11/21/2006

Yahoo, Google and Microsoft Team Up on Sitemaps

Yahoo, Google, and Microsoft have all announced that they’ve agreed to set a standard for sitemaps.

DiggSpeak Translation: "Amazing! Top Ten Reasons to use Sitemaps"

Sitemaps are those XML files that list all the pages on your Web site. Search engines like to have all the listings in one place so that a site can be indexed without anything being missed.

The protocol has now been released under Creative Commons, so any search engine can pick up on it if they like.

Most webmasters / developers and web site owners use sitemaps, and there is plenty of sample code to generate these dynamically.

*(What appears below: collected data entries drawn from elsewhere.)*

Relaxed structures: Hg2ZnSeTe2

One point defect at a time was put into Hg2ZnSeTe2: Se vacancy; Se-on-Hg antisite (next to 4 Te); Hg vacancy (next to 1 Se and 3 Te). The perfect cell has 24 atoms. Its lattice was held, and the atoms relaxed.

Hg2ZnSeTe2 (P3m1), relaxed in LDA (CP2K):
{"group": "P3m1", "cell": {"a": 4.371, "c": 10.799}, "sites": [["Hg", "1b", "1/3", "2/3", 0.3104], ["Hg", "1c", "2/3", "1/3", 0.6697], ["Se", "1b", "1/3", "2/3", 0.0678], ["Te", "1a", 0, 0, 0.773], ["Te", "1c", "2/3", "1/3", 0.4144], ["Zn", "1a", 0, 0, 0.0147]]}

A neutral Se vacancy in Hg2ZnSeTe2 (P3m1), 24-atom cell, relaxed in r2SCAN (our DFT code):
{"group": "P3m1", "cell": {"a": 8.867, "c": 10.973}, "sites": [["Hg", "1a", 0, 0, 0.9144], ["Hg", "1c", "2/3", "1/3", 0.3167], ["Hg", "3d", 0.0276, 0.5138, 0.6283], ["Hg", "3d", 0.1677, 0.3355, 0.3402], ["Se", "3d", 0.5012, 0.0024, 0.9112], ["Te", "1b", "1/3", "2/3", 0.2322], ["Te", "1c", "2/3", "1/3", 0.5704], ["Te", "3d", 0.1417, 0.2834, 0.5916], ["Te", "3d", 0.3248, 0.1624, 0.2193], ["Zn", "1b", "1/3", "2/3", 0.9926], ["Zn", "3d", 0.4084, 0.2042, 0.9902]]}

A neutral Se vacancy in Hg2ZnSeTe2 (P3m1), 24-atom cell, relaxed in PBEsol (our DFT code):
{"group": "P3m1", "cell": {"a": 8.803, "c": 10.859}, "sites": [["Hg", "1a", 0, 0, 0.9576], ["Hg", "1c", "2/3", "1/3", 0.3158], ["Hg", "3d", 0.0258, 0.5129, 0.6342], ["Hg", "3d", 0.169, 0.3381, 0.3377], ["Se", "3d", 0.5003, 0.0007, 0.9063], ["Te", "1b", "1/3", "2/3", 0.2271], ["Te", "1c", "2/3", "1/3", 0.5698], ["Te", "3d", 0.1411, 0.2822, 0.5888], ["Te", "3d", 0.3251, 0.1626, 0.2177], ["Zn", "1b", "1/3", "2/3", 0.9852], ["Zn", "3d", 0.4059, 0.2029, 0.9863]]}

We use sitemaps on our Eggheadcafe.com site, and I believe they result in much better indexing. Plus, you can specify how often the bots should crawl, and what the priority is of each item. For more complex sites, you can have a SiteMapIndex file in your website root, which has entries that point to any number of other individual sitemap files. So for example, you might have a messageboard or Forum section and create a separate sitemap for that out of your database daily. Then, you might have another sitemap for your "regular" content such as articles, that gets updated weekly. Your index file would point to both of these, and the bots will happily crawl them.

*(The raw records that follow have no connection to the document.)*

Relaxed structures: SrZnO2

In SrZnO2, one O atom in 16 (site 1 of 2) was replaced by H or N. All runs used one cell of 32 atoms, in which the atoms and the lattice relaxed.

SrZnO2 (Pna21), relaxed in r2SCAN:
{"group": "Pna2_1", "cell": {"a": 6.274, "b": 7.216, "c": 5.543}, "sites": [["O", "4a", 0.0184, 0.5996, 0.3598], ["O", "4a", 0.1132, 0.1506, 0.4425], ["Sr", "4a", 0.1266, 0.1138, 0.9991], ["Zn", "4a", 0.0728, 0.631, 0.0121]]}

SrZnO2 (Pna21), relaxed in B3LYP:
{"group": "Pna2_1", "cell": {"a": 6.337, "b": 7.301, "c": 5.634}, "sites": [["O", "4a", 0.0314, 0.9009, 0.3621], ["O", "4a", 0.1127, 0.3498, 0.4388], ["Sr", "4a", 0.1165, 0.3823, 0.9999], ["Zn", "4a", 0.0713, 0.8712, 0.0129]]}

H substituting for O (site 1 of 2) in SrZnO2 (Pna21), 1 in 16, relaxed in r2SCAN (doubtful: the cells may differ in a second way, such as a distortion that only some of them made, so their differences needn't come from the stated change):
32
Lattice="-6.4712 0.2941 -5.6397 6.4122 -0.4442 -5.5696 0.3888 -6.7797 -5.7073" pbc="T T T"
O 0.998 -5.954 -14.429
Zn -0.476 -4.69 -14.199
Zn 3.009 -6.34 -13.874
O 0.067 -3.649 -12.668
O 3.126 -6.289 -11.894
O -3.016 -5.757 -11.947
Zn 0.787 -2.339 -11.33
Sr 0.978 -5.657 -11.179
Sr -1.909 -3.757 -11.112
O 0.297 -3.324 -9.737
O -2.879 -0.739 -9.012
O 4.148 -4.614 -8.925
O -2.31 -4.237 -8.659
O 1.086 -6.026 -8.586
Zn -0.407 -4.664 -8.467
Sr -4.151 -2.72 -8.474
Sr -0.67 -1.294 -8.396
Zn 3.175 -6.272 -8.259
Sr 2.292 -3.197 -8.294
O 0.147 -3.698 -6.858
O -3.736 -2.179 -6.093
Sr 1.145 -5.724 -5.758
Sr -2.049 -3.837 -5.791
O 5.68 -1.35 -5.776
O -0.69 -0.947 -5.756
O 2.612 -2.673 -5.735
Zn 0.711 -2.315 -5.58
Zn -2.729 -0.604 -5.402
Zn 3.663 -0.982 -5.344
H 0.21 -3.122 -4.138
O -3.027 -0.692 -3.424
Sr -0.793 -1.195 -2.716

H substituting for O (site 1 of 2) in SrZnO2 (Pna21), 1 in 16, relaxed in PBEsol (doubtful: the cells may differ in a second way, such as a distortion that only some of them made, so their differences needn't come from the stated change):
32
Lattice="-6.4183 0.253 -5.6251 6.3508 -0.4077 -5.5462 0.3397 -6.7936 -5.69" pbc="T T T"
O 0.93 -5.978 -14.42
Zn -0.507 -4.687 -14.153
Zn 2.921 -6.334 -13.844
O 0.052 -3.713 -12.585
O 3.054 -6.28 -11.866
O -3.008 -5.774 -11.918
Zn 0.762 -2.364 -11.284
Sr 0.922 -5.709 -11.137
Sr -1.925 -3.787 -11.061
O 0.262 -3.263 -9.648
O -2.882 -0.766 -8.993
O 4.065 -4.601 -8.912
O 1.019 -6.055 -8.586
O -2.332 -4.27 -8.642
Zn -0.427 -4.662 -8.433
Sr -4.131 -2.737 -8.444
Sr -0.685 -1.26 -8.364
Zn 3.102 -6.257 -8.238
Sr 2.254 -3.176 -8.241
O 0.127 -3.776 -6.781
O -3.704 -2.186 -6.101
Sr -2.076 -3.881 -5.777
O 5.622 -1.318 -5.785
O -0.68 -0.947 -5.782
Sr 1.105 -5.778 -5.744
O 2.577 -2.658 -5.727
Zn 0.673 -2.342 -5.55
Zn -2.7 -0.622 -5.394
Zn 3.622 -0.971 -5.336
H 0.175 -3.082 -4.078
O -3.014 -0.723 -3.419
Sr -0.801 -1.177 -2.696

N substituting for O (site 1 of 2) in SrZnO2 (Pna21), 1 in 16, spin-polarized, relaxed in r2SCAN (doubtful: the cells may differ in a second way, such as a distortion that only some of them made, so their differences needn't come from the stated change):
32
Lattice="-6.2487 -0.1956 -5.7703 6.285 0.1887 -5.8116 -0.2064 -6.6688 -5.7953" pbc="T T T"
O 0.505 -5.526 -14.9
Zn -0.555 -3.935 -14.242
O -3.456 -6.578 -12.868
O 2.885 -6.283 -12.845
O -0.303 -4.289 -12.289
Sr 0.837 -6.352 -11.471
Sr -2.507 -4.616 -11.446
Sr 3.79 -4.404 -11.448
Sr -5.383 -6.524 -11.348
Zn 0.373 -2.753 -11.31
O 0.156 -2.349 -9.381
O 0.459 -5.409 -9.26
O -2.546 -4.156 -8.877
O 3.749 -4.121 -8.935
Zn -3.927 -5.56 -8.659
Zn 2.292 -5.439 -8.723
Sr 2.403 -2.085 -8.656
Sr -1.055 -0.381 -8.571
Zn -0.549 -3.883 -8.44
Sr -3.962 -2.226 -8.431
O -0.284 -4.368 -6.533
O -0.661 -1.27 -6.349
O 2.364 -2.481 -6.17
O 5.607 -0.975 -6.228
O -3.914 -2.622 -5.887
Zn -2.474 -1.25 -5.767
Zn 3.73 -1.093 -5.818
Zn 0.433 -2.785 -5.594
O -2.94 -0.258 -4.162
O 3.159 -0.241 -4.173
N 0.068 -2.382 -3.676
Sr -1.025 -0.213 -2.63

N substituting for O (site 1 of 2) in SrZnO2 (Pna21), 1 in 16, spin-polarized, relaxed in PBEsol (doubtful: it relaxed to a cell whose proportions differ from the given one's by over 8%):
32
Lattice="-6.217 -0.0627 -5.5781 6.2393 0.0582 -5.6029 -0.0578 -7.1268 -5.593" pbc="T T T"
O 0.65 -6.067 -14.199
Zn -0.51 -4.436 -13.906
O -3.256 -6.47 -12.024
O 3.001 -6.413 -12.005
O -0.184 -4.285 -11.947
Sr 0.751 -6.385 -11.254
Sr -2.377 -4.436 -11.141
Zn 0.435 -2.659 -11.079
Sr -5.377 -6.428 -11.008
O 0.149 -2.827 -9.144
O 0.635 -6.039 -8.844
O 3.774 -4.661 -8.783
O -2.451 -4.596 -8.669
Sr 2.389 -2.685 -8.479
Zn 2.553 -6.174 -8.355
Sr -0.837 -0.807 -8.411
Zn -3.635 -6.164 -8.292
Zn -0.441 -4.465 -8.299
Sr -3.976 -2.755 -8.284
O -0.081 -4.382 -6.369
O 2.426 -2.477 -6.047
O -0.69 -1.165 -6.025
O -3.824 -2.55 -5.859
O 5.554 -0.962 -5.837
Sr -2.309 -4.446 -5.605
Zn 0.507 -2.696 -5.503
Zn -2.594 -0.987 -5.546
Zn 3.57 -0.945 -5.515
O -2.99 -0.645 -3.651
N 0.02 -2.794 -3.609
O 3.164 -0.737 -3.612
Sr -0.86 -0.622 -2.638

N substituting for O (site 1 of 2) in SrZnO2 (Pna21), 1 in 16, spin-polarized, relaxed in B3LYP (doubtful: it relaxed to a cell whose proportions differ from the given one's by over 8%):
32
Lattice="-6.3198 -0.0257 -5.686 6.3258 0.0285 -5.6935 -0.029 -7.28 -5.6882" pbc="T T T"
O 0.693 -6.2 -14.503
Zn -0.485 -4.565 -14.128
O -3.391 -6.57 -12.182
O 2.981 -6.565 -12.185
O -0.222 -4.372 -12.146
Sr 0.718 -6.476 -11.422
Sr -2.444 -4.515 -11.354
Sr -5.564 -6.44 -11.269
Zn 0.449 -2.717 -11.291
O 0.218 -2.923 -9.325
O 0.684 -6.172 -8.958
O -2.483 -4.719 -8.869
O 3.85 -4.749 -8.908
Sr 2.451 -2.755 -8.566
Sr -0.754 -0.868 -8.576
Zn 2.656 -6.33 -8.464
Zn -0.446 -4.565 -8.467
Sr -3.939 -2.777 -8.479
Zn -3.642 -6.34 -8.446
O -0.191 -4.406 -6.505
O 2.458 -2.531 -6.099
O -0.724 -1.138 -6.139
O -3.875 -2.562 -6.03
O 5.63 -1.034 -5.957
Sr -2.42 -4.526 -5.692
Zn 0.461 -2.722 -5.635
Zn -2.678 -0.948 -5.633
Zn 3.606 -0.942 -5.593
N 0.113 -2.901 -3.663
O -2.944 -0.699 -3.667
O 3.317 -0.73 -3.636
Sr -0.781 -0.707 -2.707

Sitemap files can also be GZipped, which cuts down on bandwidth and the bots can load them faster. With .NET, just use the System.IO.Compression namespace.

The nice thing about sitemaps is this - Bots only know how to do one thing: follow links. They can't follow Javascript; they can't follow images, and they can't follow dropdownlists of links either. It has to be an anchor "A" tag, with an "href" attribute to make the spiders happy. Yep, they are just "reallyreallydumb".

If you have content in your site that's not linked to from another page, or which only comes up because of a database search, it's not likely to get indexed at all. But if you put the url into a sitemap file, the bots will find it, crawl, and index it. Think about it - you may have content that is dynamically generated out of a database, and doesn't sit on the filesystem at all. With the correct sitemap element, that content, which ordinarily would be invisible to the spiders, will be successfully crawled and indexed by the major search engines. That means more hits, and more revenue if you serve advertising.

Sitemaps are your friend. Now, with Yahoo and Microsoft on the bandwagon, they'll be more important than ever.

Yahoo is expected to begin using your sitemap(s) on Thursday, with Microsoft picking them up early next year.